== Document segment ==
━━━━━━━━━━
A Machine Learning Approach as a Surrogate for a Finite Element Analysis: Status of Research and Application to One Dimensional Systems

Poojitha Vurtur Badarinath  1 Maria Chierichetti  2 Fatemeh Davoudi Kakhki  3
Affiliations
Review

A Machine Learning Approach as a Surrogate for a Finite Element Analysis: Status of Research and Application to One Dimensional Systems

Poojitha Vurtur Badarinath et al. Sensors (Basel). .

Abstract

Current maintenance intervals of mechanical systems are scheduled a priori based on the life of the system, resulting in expensive maintenance scheduling, and often undermining the safety of passengers. Going forward, the actual usage of a vehicle will be used to predict stresses in its structure, and therefore, to define a specific maintenance scheduling. Machine learning (ML) algorithms can be used to map a reduced set of data coming from real-time measurements of a structure into a detailed/high-fidelity finite element analysis (FEA) model of the same system. As a result, the FEA-based ML approach will directly estimate the stress distribution over the entire system during operations, thus improving the ability to define ad-hoc, safe, and efficient maintenance procedures. The paper initially presents a review of the current state-of-the-art of ML methods applied to finite elements. A surrogate finite element approach based on ML algorithms is also proposed to estimate the time-varying response of a one-dimensional beam. Several ML regression models, such as decision trees and artificial neural networks, have been developed, and their performance is compared for direct estimation of the stress distribution over a beam structure. The surrogate finite element models based on ML algorithms are able to estimate the response of the beam accurately, with artificial neural networks providing more accurate results.
━━━━━━━━━━
== Your instructions ==
Decide whether each of these statements agrees with the abstract on machine learning as a surrogate for finite element analysis. Reply yes or no to each, and quote the words of the abstract that decide it.
1. Maintenance intervals of mechanical systems are currently set according to the actual usage of a vehicle.
2. The response estimated by the proposed surrogate approach is that of a one-dimensional beam.
3. Of the models developed, decision trees gave the more accurate results.

== Given information ==
━━━━━━━━━━
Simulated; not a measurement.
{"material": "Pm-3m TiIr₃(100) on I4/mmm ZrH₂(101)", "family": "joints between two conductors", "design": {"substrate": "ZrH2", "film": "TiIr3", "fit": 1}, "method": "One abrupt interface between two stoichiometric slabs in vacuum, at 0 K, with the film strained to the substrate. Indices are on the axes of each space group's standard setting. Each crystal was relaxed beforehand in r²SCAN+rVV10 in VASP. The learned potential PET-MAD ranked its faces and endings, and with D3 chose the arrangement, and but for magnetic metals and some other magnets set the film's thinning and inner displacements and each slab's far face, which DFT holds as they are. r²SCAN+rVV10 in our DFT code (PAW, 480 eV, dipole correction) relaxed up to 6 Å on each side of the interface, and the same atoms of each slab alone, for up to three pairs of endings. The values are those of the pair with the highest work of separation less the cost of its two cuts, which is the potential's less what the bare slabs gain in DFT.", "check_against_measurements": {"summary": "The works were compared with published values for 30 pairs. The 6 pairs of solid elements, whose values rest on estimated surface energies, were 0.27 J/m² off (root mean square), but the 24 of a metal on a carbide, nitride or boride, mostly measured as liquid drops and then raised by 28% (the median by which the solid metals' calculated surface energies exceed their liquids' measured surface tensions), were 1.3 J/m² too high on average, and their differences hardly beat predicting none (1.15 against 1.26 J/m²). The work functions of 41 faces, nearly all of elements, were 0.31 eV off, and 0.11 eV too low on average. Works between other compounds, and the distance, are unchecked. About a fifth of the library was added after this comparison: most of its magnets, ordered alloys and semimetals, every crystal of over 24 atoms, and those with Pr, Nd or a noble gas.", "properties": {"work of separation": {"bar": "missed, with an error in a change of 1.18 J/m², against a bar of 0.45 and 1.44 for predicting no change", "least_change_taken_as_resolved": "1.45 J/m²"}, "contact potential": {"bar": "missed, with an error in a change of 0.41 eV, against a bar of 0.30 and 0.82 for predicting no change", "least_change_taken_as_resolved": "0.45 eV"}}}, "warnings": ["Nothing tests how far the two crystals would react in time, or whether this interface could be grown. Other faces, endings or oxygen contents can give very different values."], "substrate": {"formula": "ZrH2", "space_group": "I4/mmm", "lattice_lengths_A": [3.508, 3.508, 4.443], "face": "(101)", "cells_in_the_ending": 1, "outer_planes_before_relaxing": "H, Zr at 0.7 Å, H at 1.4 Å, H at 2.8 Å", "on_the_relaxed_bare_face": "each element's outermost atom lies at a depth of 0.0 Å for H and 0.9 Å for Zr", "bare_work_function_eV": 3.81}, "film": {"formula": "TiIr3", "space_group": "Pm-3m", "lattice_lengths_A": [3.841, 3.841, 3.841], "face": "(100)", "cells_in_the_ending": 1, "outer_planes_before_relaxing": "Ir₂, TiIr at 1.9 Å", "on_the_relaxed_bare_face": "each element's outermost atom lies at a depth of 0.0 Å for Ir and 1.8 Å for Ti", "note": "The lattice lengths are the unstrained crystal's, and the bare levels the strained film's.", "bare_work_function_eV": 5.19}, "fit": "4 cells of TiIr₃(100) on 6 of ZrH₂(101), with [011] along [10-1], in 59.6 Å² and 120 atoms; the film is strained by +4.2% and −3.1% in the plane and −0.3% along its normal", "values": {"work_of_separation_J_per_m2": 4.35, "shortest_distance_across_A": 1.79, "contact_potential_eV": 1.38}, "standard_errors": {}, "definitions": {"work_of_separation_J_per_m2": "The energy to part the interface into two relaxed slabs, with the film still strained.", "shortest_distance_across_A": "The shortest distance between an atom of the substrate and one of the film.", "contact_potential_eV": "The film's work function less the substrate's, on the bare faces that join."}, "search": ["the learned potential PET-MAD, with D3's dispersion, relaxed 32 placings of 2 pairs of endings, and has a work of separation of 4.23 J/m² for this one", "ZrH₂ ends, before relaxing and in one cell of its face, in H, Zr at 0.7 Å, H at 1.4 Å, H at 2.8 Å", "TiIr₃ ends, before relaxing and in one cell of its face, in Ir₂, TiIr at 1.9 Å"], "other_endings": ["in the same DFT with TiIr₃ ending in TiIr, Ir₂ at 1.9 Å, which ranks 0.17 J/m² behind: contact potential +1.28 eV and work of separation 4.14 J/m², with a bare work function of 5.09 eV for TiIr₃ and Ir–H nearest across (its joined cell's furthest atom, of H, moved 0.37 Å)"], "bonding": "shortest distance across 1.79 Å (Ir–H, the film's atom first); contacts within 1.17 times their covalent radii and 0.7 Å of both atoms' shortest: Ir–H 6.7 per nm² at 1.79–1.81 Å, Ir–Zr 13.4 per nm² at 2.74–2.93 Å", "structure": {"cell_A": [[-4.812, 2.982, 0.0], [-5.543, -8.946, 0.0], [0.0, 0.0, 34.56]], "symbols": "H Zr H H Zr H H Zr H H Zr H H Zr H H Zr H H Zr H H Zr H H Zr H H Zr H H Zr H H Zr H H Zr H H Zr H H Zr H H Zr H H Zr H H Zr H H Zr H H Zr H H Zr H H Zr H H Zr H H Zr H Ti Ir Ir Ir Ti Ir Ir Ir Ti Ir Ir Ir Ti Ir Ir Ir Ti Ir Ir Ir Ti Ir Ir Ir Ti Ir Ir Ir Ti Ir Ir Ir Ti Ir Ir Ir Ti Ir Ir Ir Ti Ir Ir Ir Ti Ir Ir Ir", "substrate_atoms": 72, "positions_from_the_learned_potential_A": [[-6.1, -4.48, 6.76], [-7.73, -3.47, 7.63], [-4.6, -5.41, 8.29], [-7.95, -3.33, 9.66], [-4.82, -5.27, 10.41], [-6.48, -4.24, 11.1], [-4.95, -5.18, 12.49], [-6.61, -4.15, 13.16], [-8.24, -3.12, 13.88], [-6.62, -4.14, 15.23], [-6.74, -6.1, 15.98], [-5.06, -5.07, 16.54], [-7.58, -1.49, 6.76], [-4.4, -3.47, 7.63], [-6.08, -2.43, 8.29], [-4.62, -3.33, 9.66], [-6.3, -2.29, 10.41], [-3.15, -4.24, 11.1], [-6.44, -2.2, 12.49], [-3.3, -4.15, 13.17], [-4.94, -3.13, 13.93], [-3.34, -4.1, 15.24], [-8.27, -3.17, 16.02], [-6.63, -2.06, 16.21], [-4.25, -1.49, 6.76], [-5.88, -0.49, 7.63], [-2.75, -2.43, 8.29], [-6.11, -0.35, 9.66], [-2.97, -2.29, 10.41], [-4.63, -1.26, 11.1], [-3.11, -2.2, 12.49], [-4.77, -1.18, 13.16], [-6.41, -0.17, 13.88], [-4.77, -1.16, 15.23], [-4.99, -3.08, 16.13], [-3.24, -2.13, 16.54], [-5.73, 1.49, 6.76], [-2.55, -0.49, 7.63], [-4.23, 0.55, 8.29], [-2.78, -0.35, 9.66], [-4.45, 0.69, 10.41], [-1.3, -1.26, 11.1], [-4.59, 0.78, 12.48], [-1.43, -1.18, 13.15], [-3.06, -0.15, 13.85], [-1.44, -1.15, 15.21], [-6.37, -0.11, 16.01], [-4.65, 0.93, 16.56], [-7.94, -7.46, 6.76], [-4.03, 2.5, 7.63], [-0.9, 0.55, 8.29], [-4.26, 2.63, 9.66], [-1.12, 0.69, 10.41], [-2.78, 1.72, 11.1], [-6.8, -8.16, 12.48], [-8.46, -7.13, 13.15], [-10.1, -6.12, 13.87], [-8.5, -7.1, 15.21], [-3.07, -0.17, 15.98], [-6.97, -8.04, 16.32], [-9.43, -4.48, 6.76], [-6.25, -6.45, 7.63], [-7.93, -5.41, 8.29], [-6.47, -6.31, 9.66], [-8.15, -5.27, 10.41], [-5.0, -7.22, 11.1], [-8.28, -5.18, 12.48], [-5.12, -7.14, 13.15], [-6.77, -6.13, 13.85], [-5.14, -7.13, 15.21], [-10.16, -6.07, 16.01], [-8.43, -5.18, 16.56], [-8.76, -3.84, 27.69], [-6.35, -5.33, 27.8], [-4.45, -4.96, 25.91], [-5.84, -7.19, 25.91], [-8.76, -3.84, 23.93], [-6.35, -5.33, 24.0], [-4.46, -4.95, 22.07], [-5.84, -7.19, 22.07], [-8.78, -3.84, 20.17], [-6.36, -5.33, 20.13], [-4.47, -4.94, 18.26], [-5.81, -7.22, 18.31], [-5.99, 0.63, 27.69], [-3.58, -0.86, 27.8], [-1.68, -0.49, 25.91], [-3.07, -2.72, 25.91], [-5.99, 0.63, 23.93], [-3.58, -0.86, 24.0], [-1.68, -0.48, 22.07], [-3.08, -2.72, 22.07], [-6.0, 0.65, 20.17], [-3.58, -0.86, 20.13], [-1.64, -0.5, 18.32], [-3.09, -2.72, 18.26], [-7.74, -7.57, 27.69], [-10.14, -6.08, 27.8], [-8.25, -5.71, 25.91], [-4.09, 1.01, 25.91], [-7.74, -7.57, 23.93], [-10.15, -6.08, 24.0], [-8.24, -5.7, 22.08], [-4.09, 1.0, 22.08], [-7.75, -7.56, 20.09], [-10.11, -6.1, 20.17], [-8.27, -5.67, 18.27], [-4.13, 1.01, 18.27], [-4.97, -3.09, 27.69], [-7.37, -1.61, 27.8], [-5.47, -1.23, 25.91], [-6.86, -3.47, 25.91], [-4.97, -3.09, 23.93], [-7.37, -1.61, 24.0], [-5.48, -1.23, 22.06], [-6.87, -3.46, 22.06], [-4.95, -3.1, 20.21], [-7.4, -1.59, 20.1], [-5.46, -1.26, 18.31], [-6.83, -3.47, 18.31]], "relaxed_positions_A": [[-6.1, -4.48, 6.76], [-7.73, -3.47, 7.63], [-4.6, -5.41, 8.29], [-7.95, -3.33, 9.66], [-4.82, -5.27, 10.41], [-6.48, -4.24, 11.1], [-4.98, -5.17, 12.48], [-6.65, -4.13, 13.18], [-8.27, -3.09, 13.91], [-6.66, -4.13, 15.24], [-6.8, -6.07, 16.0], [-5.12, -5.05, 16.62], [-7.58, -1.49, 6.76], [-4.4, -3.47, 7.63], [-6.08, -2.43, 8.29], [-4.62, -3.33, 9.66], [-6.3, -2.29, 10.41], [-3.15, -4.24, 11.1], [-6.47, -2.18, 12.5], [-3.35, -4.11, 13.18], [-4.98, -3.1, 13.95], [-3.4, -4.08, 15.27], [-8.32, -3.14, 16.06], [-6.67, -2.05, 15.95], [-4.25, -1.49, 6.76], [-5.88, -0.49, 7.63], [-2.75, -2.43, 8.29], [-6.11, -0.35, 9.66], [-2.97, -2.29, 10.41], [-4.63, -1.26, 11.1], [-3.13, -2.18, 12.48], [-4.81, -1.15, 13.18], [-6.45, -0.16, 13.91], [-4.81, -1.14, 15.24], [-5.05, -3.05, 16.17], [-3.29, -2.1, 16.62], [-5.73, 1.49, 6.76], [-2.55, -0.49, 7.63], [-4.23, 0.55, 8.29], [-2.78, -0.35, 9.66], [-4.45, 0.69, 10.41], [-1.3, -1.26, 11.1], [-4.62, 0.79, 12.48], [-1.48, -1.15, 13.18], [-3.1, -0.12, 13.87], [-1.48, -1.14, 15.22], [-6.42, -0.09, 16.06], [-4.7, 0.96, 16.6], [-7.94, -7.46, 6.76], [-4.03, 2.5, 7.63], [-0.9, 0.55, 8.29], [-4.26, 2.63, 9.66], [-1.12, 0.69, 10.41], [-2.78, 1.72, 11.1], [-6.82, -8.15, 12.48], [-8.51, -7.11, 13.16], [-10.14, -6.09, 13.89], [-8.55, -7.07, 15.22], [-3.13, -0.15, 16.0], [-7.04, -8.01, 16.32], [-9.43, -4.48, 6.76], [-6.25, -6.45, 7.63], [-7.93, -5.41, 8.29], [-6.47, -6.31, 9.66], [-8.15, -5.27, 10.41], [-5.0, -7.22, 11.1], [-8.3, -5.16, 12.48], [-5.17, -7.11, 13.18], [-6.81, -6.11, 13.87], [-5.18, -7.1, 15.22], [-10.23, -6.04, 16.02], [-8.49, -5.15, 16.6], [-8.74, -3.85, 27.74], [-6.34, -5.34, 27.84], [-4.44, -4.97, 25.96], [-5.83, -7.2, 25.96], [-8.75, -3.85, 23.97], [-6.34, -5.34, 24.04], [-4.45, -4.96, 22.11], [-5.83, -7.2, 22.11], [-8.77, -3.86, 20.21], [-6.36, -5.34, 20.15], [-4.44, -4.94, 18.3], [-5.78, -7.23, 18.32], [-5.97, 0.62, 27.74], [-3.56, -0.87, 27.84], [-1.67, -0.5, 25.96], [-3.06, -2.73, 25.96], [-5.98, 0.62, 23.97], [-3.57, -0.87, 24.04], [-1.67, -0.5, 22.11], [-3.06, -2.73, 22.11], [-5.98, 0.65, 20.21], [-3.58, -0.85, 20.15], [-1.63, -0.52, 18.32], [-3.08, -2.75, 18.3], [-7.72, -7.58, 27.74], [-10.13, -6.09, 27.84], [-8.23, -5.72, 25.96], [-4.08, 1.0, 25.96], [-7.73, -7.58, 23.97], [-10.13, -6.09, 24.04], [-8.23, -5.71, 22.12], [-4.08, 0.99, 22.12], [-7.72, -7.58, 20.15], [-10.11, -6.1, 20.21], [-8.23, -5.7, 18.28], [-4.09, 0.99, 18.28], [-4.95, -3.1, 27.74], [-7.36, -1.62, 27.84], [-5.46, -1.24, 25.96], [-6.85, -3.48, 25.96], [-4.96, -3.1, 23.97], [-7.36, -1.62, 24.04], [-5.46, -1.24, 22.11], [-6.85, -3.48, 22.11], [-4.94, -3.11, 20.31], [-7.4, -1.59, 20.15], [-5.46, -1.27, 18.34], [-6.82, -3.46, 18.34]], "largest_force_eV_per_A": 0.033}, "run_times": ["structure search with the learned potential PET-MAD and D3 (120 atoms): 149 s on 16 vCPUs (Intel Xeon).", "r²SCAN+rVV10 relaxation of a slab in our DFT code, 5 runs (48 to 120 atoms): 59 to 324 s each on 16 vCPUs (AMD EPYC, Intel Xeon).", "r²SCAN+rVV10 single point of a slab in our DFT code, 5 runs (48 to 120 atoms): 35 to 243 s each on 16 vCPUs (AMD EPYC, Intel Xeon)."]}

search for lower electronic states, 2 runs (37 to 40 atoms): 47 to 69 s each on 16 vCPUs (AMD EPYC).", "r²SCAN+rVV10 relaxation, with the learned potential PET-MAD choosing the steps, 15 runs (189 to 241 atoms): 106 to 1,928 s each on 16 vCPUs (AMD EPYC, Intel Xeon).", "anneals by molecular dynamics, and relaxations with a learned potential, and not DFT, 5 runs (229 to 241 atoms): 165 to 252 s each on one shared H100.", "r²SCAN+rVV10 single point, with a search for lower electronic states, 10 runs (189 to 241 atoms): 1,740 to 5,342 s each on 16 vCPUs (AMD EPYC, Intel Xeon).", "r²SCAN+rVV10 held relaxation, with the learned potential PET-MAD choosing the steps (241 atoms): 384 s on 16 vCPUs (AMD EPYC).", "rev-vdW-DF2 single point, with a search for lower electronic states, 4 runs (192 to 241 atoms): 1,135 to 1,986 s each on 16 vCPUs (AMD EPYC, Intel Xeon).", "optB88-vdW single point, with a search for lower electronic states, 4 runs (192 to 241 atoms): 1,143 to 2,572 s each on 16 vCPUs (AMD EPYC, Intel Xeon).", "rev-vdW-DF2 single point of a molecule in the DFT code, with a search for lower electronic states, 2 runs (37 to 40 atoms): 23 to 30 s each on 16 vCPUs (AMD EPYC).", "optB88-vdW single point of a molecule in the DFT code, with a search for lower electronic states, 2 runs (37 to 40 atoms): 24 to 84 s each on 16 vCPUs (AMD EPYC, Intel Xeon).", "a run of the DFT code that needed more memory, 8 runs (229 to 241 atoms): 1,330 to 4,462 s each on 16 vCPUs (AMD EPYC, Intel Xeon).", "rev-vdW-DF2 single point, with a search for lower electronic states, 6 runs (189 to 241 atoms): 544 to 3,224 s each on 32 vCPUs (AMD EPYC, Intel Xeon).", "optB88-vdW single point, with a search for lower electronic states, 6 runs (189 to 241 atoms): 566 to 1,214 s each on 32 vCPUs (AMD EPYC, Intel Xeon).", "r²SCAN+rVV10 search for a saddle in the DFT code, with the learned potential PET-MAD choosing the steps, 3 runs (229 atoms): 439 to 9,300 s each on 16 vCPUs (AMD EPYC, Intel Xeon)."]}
━━━━━━━━━━
== Response to this exercise ==
1. No: "Current maintenance intervals of mechanical systems are scheduled a priori based on the life of the system".
2. Yes: "A surrogate finite element approach based on ML algorithms is also proposed to estimate the time-varying response of a one-dimensional beam."
3. No: "with artificial neural networks providing more accurate results".